Although Miller learned his skills while on Marine Security Guard duty in Bangkok, Siam; Advincula started his journey early in life. Ironically, they both learned their skills in the same area... Southeast Asia.

Advincula began his journey at the age of eight when a few friends of his in the Philippines took his hat and jacket.

His father, a civilian worker for the Army Air Corps, was upset about the situation and quickly retrieved his son's belongings. However, it was this incident that spurned Advincula's father to hire a few close friends in the Philippine Army to coach him.

"I had several people teach me different ways in the Escrima martial art and combat judo," Advincula said.

Practicing his art until he entered the Marine Corps in 1957 as a combat engineer, Advincula eventually found himself on Camp S.D. Butler, Okinawa. It was here that he began teaching his first lesson.

"I took the best that each martial art had to offer and quickly created a system for use (in Okinawa)," Advincula said.

Recognizing faults in the hand-to-hand combat fighting technique the Marine Corps was teaching at the time, Advincula made a concerted effort to teach wherever he went in his 24 years of service

"I had a big problem with hand-to-hand combat. The Marine Corps taught that you had to take a 'stance.' That's unrealistic because people don't fight that way. I was finding that a lot of Marines came in to learn how to fight and they found themselves disappointed," Advincula said.
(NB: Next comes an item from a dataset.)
La2PbSe (space group #141) by r2SCAN+rVV10 → unscreened Drude plasma energy 1.56 eV, ħω of the lowest plasmon 10.85 eV, αs (opaque sample) 60 %, visible light transmittance of a 10 nm film 42 %, spectral width of the indefinite-permittivity range 0.00 eV, interband ε2 averaged over 800–2500 nm 18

For example, MSgt Richard A. Pittman, now retired, recounted an experience while serving in Vietnam.

When a North Vietnamese Army (NVA) prisoner bolted, Pittman, guarding the prisoner, found himself in pursuit. After running the prisoner down, it was obvious that the prisoner was not about to give up. Pittman incorporated his hand-to-hand Marine Corps combat training and quickly found that none of the techniques were working.
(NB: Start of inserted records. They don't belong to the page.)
Simulation summary

| Crystal | Symmetry | Case | Theory | Remark | Result | experimental value |
|---|---|---|---|---|---|---|
| Mo₂AlKO₈ | P3̄m1, No. 164 | neutral molybdenum vacancy defect, 36-atom cell, from the pure elements | vdW-DF-cx | doubtful: it includes the strain energy of another functional's geometry | energy of formation 12.05 eV | - |
| Mo₃S₅Se | Cm, No. 8 | - | PBE+D3(BJ) | - | V/N 17.6 Å^3/atom | - |
| AlNaGe | P4/nmm, No. 129 | - | DFT-PBE | doubtful: it includes the strain energy of another functional's geometry | ΔHf -0.20 eV per atom | - |
| Sn₂Ge₄Se₃Te₃ | Cm, No. 8 | (010)-oriented surface, 18.8 Å film | DFT-PBE | - | valence band maximum below the vacuum level 4.39 eV | - |
| GeSn₃O₈ | Immm, No. 71 | - | DFT-PBE | doubtful | average electronic part of the relative permittivity 4.857; mean long-wavelength refractive index 2.204 | - |
| NbTaTi₂Si₈ | Cm, No. 8 | - | DFT-r2SCAN | - | average DOS within approximately ±0.4 eV of the Fermi level 0.360 states/eV per atom | - |
| PdTiSi₂ | Pmn2₁, No. 31 | - | PET-MAD-S 1.6 (machine-learned potential) | - | V/N 14.3 Å^3/atom | - |
| epsilon-InSe | - | sheet, 1 layer | DFT (LDA) | - | conduction band minimum below the vacuum level 4.77 eV | InSe (layered, R3m): electron affinity 4.45 eV (few layers) |
| monoclinic HfO₂ | P2₁/c, No. 14 | neutral hydrogen interstitial, 24-atom cell, Hf-rich | PBE+rVV10L | doubtful: it includes the strain energy of another functional's geometry | energy of formation 2.57 eV | - |
| InAlScYN₄ | Pmm2, No. 25 | - | DFT (LDA) | - | directional harmonic mean hole mass ⟨1/mh*⟩⁻¹ 0.580 mₑ | - |
| Ni₅Pt | Pmmm, No. 47 | - | DFT-PBE | - | lattice parameter a 2.600 Å; b 3.536 Å; c lattice constant 7.702 Å; theoretical density 11.46 g/cm^3; avg. NN distance rNN 2.474 Å; shortest interatomic distance 2.443 Å | - |
| O3-NaTiO2 | R-3m | - | DFT-PBE | - | average DOS within approximately ±0.4 eV of the Fermi level 0.501 states/eV per atom | - |
| Mn₃MgTe₄ | P4̄m2, No. 115 | neutral magnesium vacancy defect, 32-atom cell, from the pure elements | DFT-PBEsol | - | energy of formation 3.13 eV | - |
| bcc Fe | - | (001)-oriented surface, 11.3 Å film | DFT-PBE | - | net magnetization 2.53 μB/atom | - |
| WC-type VN | P6̄m2, No. 187 | (112̄0)-oriented surface, 6.8 Å film | DFT (LDA) | - | average DOS within approximately ±0.2 eV of the Fermi level 0.650 states/eV per atom | - |
| ZnAgPt₂ | Pmmm, No. 47 | neutral platinum-on-zinc antisite defect, under +1% of biaxial strain in the (100) plane ({100} on the underlying tetragonal axes), 32-atom cell | DFT-r2SCAN | - | average DOS within approximately ±0.4 eV of the Fermi level 0.401 states/eV per atom | - |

Pittman stated, "As I was fighting him, I was trying to think what I was supposed to do, like when he reaches out with his right hand I am supposed to grab him with my left hand, etc. That stuff just didn't work. I tried to use everything the Marines taught me, but it just wouldn't work."

It was that experience that caused Pittman to stress the extreme violence that close combat entails and to become a staunch advocate on close combat teachings. It was also that experience that convinced Advincula, an acquaintance of Pittman's, that things had to be done differently.

Although he was only one man, upon coming home from Vietnam, Advincula continued his teachings to Marines.

"Many people believe that if you teach a Marine how to kill with his bare hands that he will go out and use it. What they don't understand is that the martial arts instill discipline. By learning how to fight, you don't want to fight," Advincula said.

Nevertheless, the importance of using an issued weapon before martial arts was stressed in his teachings.

"A Marine should use his weapon until it can't be used anymore. After that, he should take the enemies weapon away and use that. After that, he should improvise and use whatever is around. Once all the Marine's options are exhausted then he should use his hands," Advincula said.

It was this type of philosophy a lieutenant colonel experienced firsthand as commanding officer of 3rd Battalion, 9th Marine Regiment.

This officer is now our 32nd Commandant and although Gen. Jones had already made up his mind about martial arts as a young lieutenant in Vietnam, he described the experience at 3/9 as "startling," according to a recent USA Today edition.

Today, Advincula is quite pleased the Marine Corps has finally adopted an official martial arts program and hopes that it will remain for years to come.

"I don't know if I had anything to do with it, but it's what I've been saying for years," Advincula said.